TASK TO COMPLETE>
Write the data out again so that it matches word for word.

INPUT>
{"compound": "C9H9NO2", "space_group": "P-1", "system": "+1.2% biaxial strain in the (001) plane", "method": "HSE06+D3", "computed direct band gap [eV]": 4.151, "E(ε) − E(0) [meV atom⁻¹]": -0.008, "average in-plane stress (tensile positive) [GPa]": 0.275}
{"compound": "fluorite-type SiO2", "method": "HSE06", "computed direct band gap [eV]": 3.618, "ΔE relative to Pa-3 [meV atom⁻¹]": 805.0, "observed": "SiO2 (P42/mnm): optical gap 8.75 eV (single crystal, 290 K, optical absorption threshold)"}
{"compound": "MgCd2Te3", "space_group": "Cc", "method": "MN12-SX", "computed direct band gap [eV]": 2.083}
{"compound": "Li2GeS3", "space_group": "Imm2", "method": "LDA", "computed direct band gap [eV]": 1.171}
{"compound": "PbSnCdSe3", "space_group": "P21/m", "method": "optB86b-vdW", "computed direct band gap [eV]": 0.858}
{"compound": "BaSn2Te3", "space_group": "P-3m1", "system": "+2.4% uniaxial strain along [0001]", "method": "HSE06", "computed direct band gap [eV]": 1.008, "E(ε) − E(0) [meV atom⁻¹]": 2.658, "axial stress under uniaxial loading (tensile positive) [GPa]": 1.020}
{"compound": "Si2H2Cl4", "space_group": "P21/c", "method": "B3PW91", "computed direct band gap [eV]": 6.216}
{"compound": "Sn2As2Te5", "space_group": "P-3m1", "system": "-1.5% biaxial strain in the (0001) plane, other dimensions held", "method": "HSE06", "remark": "doubtful", "computed direct band gap [eV]": 0.366}
{"compound": "Ga2AlB2N5", "space_group": "R3m", "system": "at 9 GPa", "method": "sX-LDA", "computed direct band gap [eV]": 4.482}
{"compound": "SrScF5", "space_group": "Immm", "method": "HSE06", "computed direct band gap [eV]": 8.962}
{"compound": "SnPb5Se3TeS2", "space_group": "Cm", "method": "HSE06", "computed direct band gap [eV]": 0.589}
{"compound": "NaBa2Sr2B3N6", "space_group": "Fmmm", "system": "on the lattice of NaSr2Pb2B3N6", "method": "HSE12", "computed direct band gap [eV]": 4.029, "hole effective mass m_h* harmonically averaged over directions [m_e]": 0.684}
{"compound": "GeS2", "space_group": "P3121", "method": "HSE06", "computed direct band gap [eV]": 3.157, "hole effective mass m_h* harmonically averaged over directions [m_e]": 1.207}
{"compound": "Al2Si2P3Br3", "system": "freestanding sheet", "method": "GW (G0W0@r2SCAN)", "computed direct band gap [eV]": 4.335}
{"compound": "InWN3", "space_group": "Pmc21", "system": "+3% biaxial strain in the (001) plane", "method": "r2SCANh", "computed direct band gap [eV]": 2.089, "50th-percentile optical transition energy [eV]": 4.621}
{"compound": "MnSe", "space_group": "P-3m1", "system": "+2% biaxial strain in the (0001) plane", "method": "TPSSh", "computed direct band gap [eV]": 2.386, "largest atomic spin magnetic moment [Bohr magnetons]": 4.343, "50th-percentile optical transition energy [eV]": 5.855, "observed": "MnSe (F-43m): band gap 3.4 eV (film)"}
{"compound": "NaSnCl3", "space_group": "P1", "system": "on the lattice of AgSnCl3", "method": "WC", "computed direct band gap [eV]": 3.189}
{"compound": "ilmenite-type ZnSnO3", "method": "HSE06", "computed direct band gap [eV]": 3.448, "observed": "optical gap 3.7 eV (at an unstated temperature, by optical absorption)"}
{"compound": "SbOCl", "space_group": "P4/nmm", "method": "PBEsol", "computed direct band gap [eV]": 2.549}
{"compound": "Sn2BiGaSe2S3", "space_group": "Cm", "method": "HSE06", "computed direct band gap [eV]": 1.242, "50th-percentile optical transition energy [eV]": 3.257}
{"compound": "Sn3Bi4", "space_group": "P-43m", "system": "at 2 GPa", "method": "HSE06", "computed direct band gap [eV]": 0.497}
{"compound": "NaZnI3", "space_group": "C2/m", "method": "r2SCAN+rVV10", "computed direct band gap [eV]": 3.130}
{"compound": "ordered Sn0.5Ge0.5S0.5Se1.5", "space_group": "P21/m", "system": "+3% biaxial strain in the (100) plane", "method": "HSE06+D3", "computed direct band gap [eV]": 1.279, "E(ε) − E(0) [meV atom⁻¹]": 19.29, "average in-plane stress (tensile positive) [GPa]": 4.040}
{"compound": "Hg2Be3S4Se", "space_group": "I-4m2", "method": "HSE03", "computed direct band gap [eV]": 2.185}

EXERCISE RESULT>
{"compound": "C9H9NO2", "space_group": "P-1", "system": "+1.2% biaxial strain in the (001) plane", "method": "HSE06+D3", "computed direct band gap [eV]": 4.151, "E(ε) − E(0) [meV atom⁻¹]": -0.008, "average in-plane stress (tensile positive) [GPa]": 0.275}
{"compound": "fluorite-type SiO2", "method": "HSE06", "computed direct band gap [eV]": 3.618, "ΔE relative to Pa-3 [meV atom⁻¹]": 805.0, "observed": "SiO2 (P42/mnm): optical gap 8.75 eV (single crystal, 290 K, optical absorption threshold)"}
{"compound": "MgCd2Te3", "space_group": "Cc", "method": "MN12-SX", "computed direct band gap [eV]": 2.083}
{"compound": "Li2GeS3", "space_group": "Imm2", "method": "LDA", "computed direct band gap [eV]": 1.171}
{"compound": "PbSnCdSe3", "space_group": "P21/m", "method": "optB86b-vdW", "computed direct band gap [eV]": 0.858}
{"compound": "BaSn2Te3", "space_group": "P-3m1", "system": "+2.4% uniaxial strain along [0001]", "method": "HSE06", "computed direct band gap [eV]": 1.008, "E(ε) − E(0) [meV atom⁻¹]": 2.658, "axial stress under uniaxial loading (tensile positive) [GPa]": 1.020}
{"compound": "Si2H2Cl4", "space_group": "P21/c", "method": "B3PW91", "computed direct band gap [eV]": 6.216}
{"compound": "Sn2As2Te5", "space_group": "P-3m1", "system": "-1.5% biaxial strain in the (0001) plane, other dimensions held", "method": "HSE06", "remark": "doubtful", "computed direct band gap [eV]": 0.366}
{"compound": "Ga2AlB2N5", "space_group": "R3m", "system": "at 9 GPa", "method": "sX-LDA", "computed direct band gap [eV]": 4.482}
{"compound": "SrScF5", "space_group": "Immm", "method": "HSE06", "computed direct band gap [eV]": 8.962}
{"compound": "SnPb5Se3TeS2", "space_group": "Cm", "method": "HSE06", "computed direct band gap [eV]": 0.589}
{"compound": "NaBa2Sr2B3N6", "space_group": "Fmmm", "system": "on the lattice of NaSr2Pb2B3N6", "method": "HSE12", "computed direct band gap [eV]": 4.029, "hole effective mass m_h* harmonically averaged over directions [m_e]": 0.684}
{"compound": "GeS2", "space_group": "P3121", "method": "HSE06", "computed direct band gap [eV]": 3.157, "hole effective mass m_h* harmonically averaged over directions [m_e]": 1.207}
{"compound": "Al2Si2P3Br3", "system": "freestanding sheet", "method": "GW (G0W0@r2SCAN)", "computed direct band gap [eV]": 4.335}
{"compound": "InWN3", "space_group": "Pmc21", "system": "+3% biaxial strain in the (001) plane", "method": "r2SCANh", "computed direct band gap [eV]": 2.089, "50th-percentile optical transition energy [eV]": 4.621}
{"compound": "MnSe", "space_group": "P-3m1", "system": "+2% biaxial strain in the (0001) plane", "method": "TPSSh", "computed direct band gap [eV]": 2.386, "largest atomic spin magnetic moment [Bohr magnetons]": 4.343, "50th-percentile optical transition energy [eV]": 5.855, "observed": "MnSe (F-43m): band gap 3.4 eV (film)"}
{"compound": "NaSnCl3", "space_group": "P1", "system": "on the lattice of AgSnCl3", "method": "WC", "computed direct band gap [eV]": 3.189}
{"compound": "ilmenite-type ZnSnO3", "method": "HSE06", "computed direct band gap [eV]": 3.448, "observed": "optical gap 3.7 eV (at an unstated temperature, by optical absorption)"}
{"compound": "SbOCl", "space_group": "P4/nmm", "method": "PBEsol", "computed direct band gap [eV]": 2.549}
{"compound": "Sn2BiGaSe2S3", "space_group": "Cm", "method": "HSE06", "computed direct band gap [eV]": 1.242, "50th-percentile optical transition energy [eV]": 3.257}
{"compound": "Sn3Bi4", "space_group": "P-43m", "system": "at 2 GPa", "method": "HSE06", "computed direct band gap [eV]": 0.497}
{"compound": "NaZnI3", "space_group": "C2/m", "method": "r2SCAN+rVV10", "computed direct band gap [eV]": 3.130}
{"compound": "ordered Sn0.5Ge0.5S0.5Se1.5", "space_group": "P21/m", "system": "+3% biaxial strain in the (100) plane", "method": "HSE06+D3", "computed direct band gap [eV]": 1.279, "E(ε) − E(0) [meV atom⁻¹]": 19.29, "average in-plane stress (tensile positive) [GPa]": 4.040}
{"compound": "Hg2Be3S4Se", "space_group": "I-4m2", "method": "HSE03", "computed direct band gap [eV]": 2.185}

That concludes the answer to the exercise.